TOP 7 UNSOLVED MYSTERIES

TOP 7 UNSOLVED MYSTERIES

TOP 7 UNSOLVED MYSTERIES

 

 

1. THE BABUSHKA LADY

After the assassination of President John F. Kennedy, film footage that had been provided by a witness was carefully checked for clues to the killer’s identity. Unexpectedly, the film also showed a woman standing on a grassy knoll wearing a brown overcoat and scarf. Because she looked like a Russian grandmother (babushka) she was labeled “The Babushka Lady.” She appeared to be filming the scene and she continued to do so even as the majority of the crowd fled after the shooting. She eventually walked away to the east up Elm Street where she disappeared from history forever. The FBI requested that the woman come forward but she never did. Her true identity and perhaps her involvement in the crime are unknown to this day.

 

2. THE ZODIAC KILLER

The Zodiac Killer was a serial killer who was active in Northern California for ten months in the late 1960s. He is believed to have killed at least five people and injured two. After one of the killings, the police received a phone call from a man claiming to be the killer—he admitted to two previous killings. The man eventually sent a series of letters to the press that included ciphers that he claimed would lead to his identity. While the majority of the codes were broken, eighteen letters remain unsolved. The ciphers did not help the police and the identity of the killer has never been determined. The prime suspect, Arthur Leigh Allen, was never convicted despite an enormous amount of circumstantial evidence against him.

 

3. THE VOYNICH MANUSCRIPT

The Voynich Manuscript is a book written in the Middle Ages in an unknown language using an unknown alphabet system.
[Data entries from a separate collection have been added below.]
First-principles data

Y₂PtTe [R3m] / PBEsol / directionally averaged resistivity–mean free path product 49.55 10⁻¹⁶ Ω m² / resistivity–mean free path product in the basal plane 45.74 10⁻¹⁶ Ω m² / out-of-plane (c-axis) ρλ product 59.45 10⁻¹⁶ Ω m² / Voigt-Reuss-Hill Poisson ratio ν_VRH 0.303 / longitudinal wave velocity of the polycrystalline aggregate 3.872 km/s / speed of sound (shear waves, polycrystal) 2.059 km/s
Pd2Si [P4/nmm] / PBEsol / directionally averaged resistivity–mean free path product 29.68 10⁻¹⁶ Ω m² / resistivity–mean free path product in the basal plane 27.09 10⁻¹⁶ Ω m² / out-of-plane (c-axis) ρλ product 36.71 10⁻¹⁶ Ω m² / total-energy difference E − E_P-62m 74.59 meV atom⁻¹ / Voigt-Reuss-Hill Poisson ratio ν_VRH 0.358 / longitudinal wave velocity of the polycrystalline aggregate 5.379 km/s
WRuN2 [P3m1] / PBEsol / directionally averaged resistivity–mean free path product 9.689 10⁻¹⁶ Ω m² / resistivity–mean free path product in the basal plane 9.910 10⁻¹⁶ Ω m² / out-of-plane (c-axis) ρλ product 9.277 10⁻¹⁶ Ω m² / Voigt-Reuss-Hill Poisson ratio ν_VRH 0.367 / longitudinal wave velocity of the polycrystalline aggregate 5.909 km/s / speed of sound (shear waves, polycrystal) 2.712 km/s
HfZrCu [I4mm] / PBEsol / directionally averaged resistivity–mean free path product 15.87 10⁻¹⁶ Ω m² / resistivity–mean free path product in the basal plane 14.16 10⁻¹⁶ Ω m² / out-of-plane (c-axis) ρλ product 20.92 10⁻¹⁶ Ω m² / Voigt-Reuss-Hill Poisson ratio ν_VRH 0.307 / longitudinal wave velocity of the polycrystalline aggregate 4.448 km/s / speed of sound (shear waves, polycrystal) 2.348 km/s
RuPt₂Zn [P4/mmm] / PBEsol / directionally averaged resistivity–mean free path product 7.376 10⁻¹⁶ Ω m² / resistivity–mean free path product in the basal plane 7.811 10⁻¹⁶ Ω m² / out-of-plane (c-axis) ρλ product 6.638 10⁻¹⁶ Ω m² / Voigt-Reuss-Hill Poisson ratio ν_VRH 0.348
LaRuAs₂ [R-3m] / PBEsol / directionally averaged resistivity–mean free path product 15.16 10⁻¹⁶ Ω m² / resistivity–mean free path product in the basal plane 14.72 10⁻¹⁶ Ω m² / out-of-plane (c-axis) ρλ product 16.14 10⁻¹⁶ Ω m² / Voigt-Reuss-Hill Poisson ratio ν_VRH 0.292 / longitudinal wave velocity of the polycrystalline aggregate 4.895 km/s / speed of sound (shear waves, polycrystal) 2.654 km/s
Ta2MoLi [P4/mmm] / PBEsol / directionally averaged resistivity–mean free path product 8.429 10⁻¹⁶ Ω m² / resistivity–mean free path product in the basal plane 7.982 10⁻¹⁶ Ω m² / out-of-plane (c-axis) ρλ product 9.489 10⁻¹⁶ Ω m² / Voigt-Reuss-Hill Poisson ratio ν_VRH 0.314 / longitudinal wave velocity of the polycrystalline aggregate 4.375 km/s / speed of sound (shear waves, polycrystal) 2.278 km/s
PdAuCu [I4mm] / PBEsol / directionally averaged resistivity–mean free path product 9.610 10⁻¹⁶ Ω m² / resistivity–mean free path product in the basal plane 9.013 10⁻¹⁶ Ω m² / out-of-plane (c-axis) ρλ product 11.08 10⁻¹⁶ Ω m² / Voigt-Reuss-Hill Poisson ratio ν_VRH 0.390 / longitudinal wave velocity of the polycrystalline aggregate 4.122 km/s / speed of sound (shear waves, polycrystal) 1.753 km/s
CaAlYZn [P4mm] / PBEsol / directionally averaged resistivity–mean free path product 19.25 10⁻¹⁶ Ω m² / resistivity–mean free path product in the basal plane 18.61 10⁻¹⁶ Ω m² / out-of-plane (c-axis) ρλ product 20.64 10⁻¹⁶ Ω m² / Voigt-Reuss-Hill Poisson ratio ν_VRH 0.239 / longitudinal wave velocity of the polycrystalline aggregate 4.829 km/s / speed of sound (shear waves, polycrystal) 2.827 km/s
Au2AgSi [R-3m] / PBEsol / directionally averaged resistivity–mean free path product 9.985 10⁻¹⁶ Ω m² / resistivity–mean free path product in the basal plane 9.689 10⁻¹⁶ Ω m² / out-of-plane (c-axis) ρλ product 10.64 10⁻¹⁶ Ω m² / Voigt-Reuss-Hill Poisson ratio ν_VRH 0.417 / longitudinal wave velocity of the polycrystalline aggregate 3.457 km/s / speed of sound (shear waves, polycrystal) 1.305 km/s
Pt₃IrSi₂ [P-4m2] / PBEsol / directionally averaged resistivity–mean free path product 16.77 10⁻¹⁶ Ω m² / resistivity–mean free path product in the basal plane 16.67 10⁻¹⁶ Ω m² / out-of-plane (c-axis) ρλ product 16.99 10⁻¹⁶ Ω m² / Voigt-Reuss-Hill Poisson ratio ν_VRH 0.329 / longitudinal wave velocity of the polycrystalline aggregate 4.932 km/s / speed of sound (shear waves, polycrystal) 2.491 km/s
ZrCdCu [P-6m2] / PBEsol / directionally averaged resistivity–mean free path product 13.05 10⁻¹⁶ Ω m² / resistivity–mean free path product in the basal plane 33.03 10⁻¹⁶ Ω m² / out-of-plane (c-axis) ρλ product 5.906 10⁻¹⁶ Ω m² / Voigt-Reuss-Hill Poisson ratio ν_VRH 0.323 / longitudinal wave velocity of the polycrystalline aggregate 4.510 km/s / speed of sound (shear waves, polycrystal) 2.304 km/s
YAgAs [P-6m2] / PBEsol / directionally averaged resistivity–mean free path product 15.03 10⁻¹⁶ Ω m² / resistivity–mean free path product in the basal plane 15.46 10⁻¹⁶ Ω m² / out-of-plane (c-axis) ρλ product 14.25 10⁻¹⁶ Ω m² / Voigt-Reuss-Hill Poisson ratio ν_VRH 0.312 / longitudinal wave velocity of the polycrystalline aggregate 4.462 km/s / speed of sound (shear waves, polycrystal) 2.330 km/s
MgPd₂Ag [P4/mmm] / PBEsol / directionally averaged resistivity–mean free path product 15.79 10⁻¹⁶ Ω m² / resistivity–mean free path product in the basal plane 15.00 10⁻¹⁶ Ω m² / out-of-plane (c-axis) ρλ product 17.66 10⁻¹⁶ Ω m² / Voigt-Reuss-Hill Poisson ratio ν_VRH 0.384
Zr₂AuZn [P4mm] / PBEsol / directionally averaged resistivity–mean free path product 17.86 10⁻¹⁶ Ω m² / resistivity–mean free path product in the basal plane 14.02 10⁻¹⁶ Ω m² / out-of-plane (c-axis) ρλ product 39.48 10⁻¹⁶ Ω m² / Voigt-Reuss-Hill Poisson ratio ν_VRH 0.349 / longitudinal wave velocity of the polycrystalline aggregate 4.343 km/s / speed of sound (shear waves, polycrystal) 2.092 km/s
CoIn₂ [P4/mmm] / PBEsol / directionally averaged resistivity–mean free path product 10.57 10⁻¹⁶ Ω m² / resistivity–mean free path product in the basal plane 8.649 10⁻¹⁶ Ω m² / out-of-plane (c-axis) ρλ product 19.05 10⁻¹⁶ Ω m² / Voigt-Reuss-Hill Poisson ratio ν_VRH 0.281 / longitudinal wave velocity of the polycrystalline aggregate 4.536 km/s / speed of sound (shear waves, polycrystal) 2.504 km/s
TiAu₂Cu [P4mm] / PBEsol / directionally averaged resistivity–mean free path product 14.50 10⁻¹⁶ Ω m² / resistivity–mean free path product in the basal plane 14.34 10⁻¹⁶ Ω m² / out-of-plane (c-axis) ρλ product 14.84 10⁻¹⁶ Ω m²
Sr₂MgAu [R3m] / PBEsol / directionally averaged resistivity–mean free path product 19.34 10⁻¹⁶ Ω m² / resistivity–mean free path product in the basal plane 18.34 10⁻¹⁶ Ω m² / out-of-plane (c-axis) ρλ product 21.73 10⁻¹⁶ Ω m² / Voigt-Reuss-Hill Poisson ratio ν_VRH 0.349 / longitudinal wave velocity of the polycrystalline aggregate 2.569 km/s / speed of sound (shear waves, polycrystal) 1.237 km/s
In₂TeSe [P4mm] / PBEsol / directionally averaged resistivity–mean free path product 13.42 10⁻¹⁶ Ω m² / resistivity–mean free path product in the basal plane 12.03 10⁻¹⁶ Ω m² / out-of-plane (c-axis) ρλ product 17.41 10⁻¹⁶ Ω m² / Voigt-Reuss-Hill Poisson ratio ν_VRH 0.343 / longitudinal wave velocity of the polycrystalline aggregate 3.079 km/s / speed of sound (shear waves, polycrystal) 1.506 km/s
ScCd₂ [P6/mmm] / PBEsol / directionally averaged resistivity–mean free path product 10.24 10⁻¹⁶ Ω m² / resistivity–mean free path product in the basal plane 13.87 10⁻¹⁶ Ω m² / out-of-plane (c-axis) ρλ product 6.718 10⁻¹⁶ Ω m² / Voigt-Reuss-Hill Poisson ratio ν_VRH 0.274 / longitudinal wave velocity of the polycrystalline aggregate 4.176 km/s / speed of sound (shear waves, polycrystal) 2.332 km/s
MgScCu [I4mm] / optPBE-vdW / directionally averaged resistivity–mean free path product 9.936 10⁻¹⁶ Ω m² / resistivity–mean free path product in the basal plane 10.18 10⁻¹⁶ Ω m² / out-of-plane (c-axis) ρλ product 9.481 10⁻¹⁶ Ω m² / Voigt-Reuss-Hill Poisson ratio ν_VRH 0.257 / longitudinal wave velocity of the polycrystalline aggregate 5.196 km/s / speed of sound (shear waves, polycrystal) 2.970 km/s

Attempts have been made to interpret the document for over one hundred years but there has not been a single breakthrough. The book includes illustrations of plants (some unknown to modern botanists) and astronomical information. It is possible that the book was the work of an alchemist who used codes to keep his discoveries private but, until the book is decoded, no one really knows for sure.

 

4. COMTE DE SAINT-GERMAIN

The Count of St. Germain was a mysterious man from the eighteenth century who was skilled in music, art, and alchemy. His origin was unknown and he eventually disappeared without a trace. There were rumors that he had discovered an elixir of youth and several people in recent years have claimed to be him. Some people also believe that he appeared throughout history as various historical figures such as St. Joseph, Plato, and Roger Bacon (under whose guise some claim he wrote the complete works of Shakespeare).

 

5. THE TAOS HUM

The Taos Hum is a low-pitched sound that can be heard in various parts of the world, but especially in the United States and Europe. It is described as sounding like a distant engine and it is undetectable by microphones and other electronic monitoring equipment. It is most famous for its occurrence in Taos, New Mexico —the town from which it takes its name. In 1997, the United States Congress asked scientists and observers to find the source of the sound—they were unable to do so.

 

6. THE MARY CELESTE

Mary Celeste was a 280-ton ship launched in Nova Scotia in 1860. When the ship was ten years old, she was purchased from a salvage yard for three thousand dollars and put to use carrying alcohol from the United States to Genoa, Italy. The ship was eventually discovered floating in the middle of the Strait of Gibraltar with no one onboard and no sign of struggle. All documents except the captain’s log (which gave no clue to the mystery) were missing. In 1973 two lifeboats containing six bodies and an American flag were found on the coast of Spain—the bodies were never identified but there is some speculation that they may have been the members of Mary Celeste’s crew.

 

7. THE SHROUD OF TURIN

The Shroud of Turin is allegedly the burial shroud of Jesus Christ mentioned in John 20:6-7, which bears the image of a crucified man. Despite many scientific investigations, no explanation exists for how the image could have been imprinted on the cloth. No attempts to replicate the image have been successful. Radiocarbon tests date it to the Middle Ages, but its existence has been known since at least the fourth century, and pollen and weave testing put it at the time of Jesus. Interestingly, both the shroud and another cloth (the Sudarium of Oviedo) appear to have been placed on the same man and contain traces of the same blood type (AB)—rare in Europeans in the Middle Ages but common in Middle Eastern people.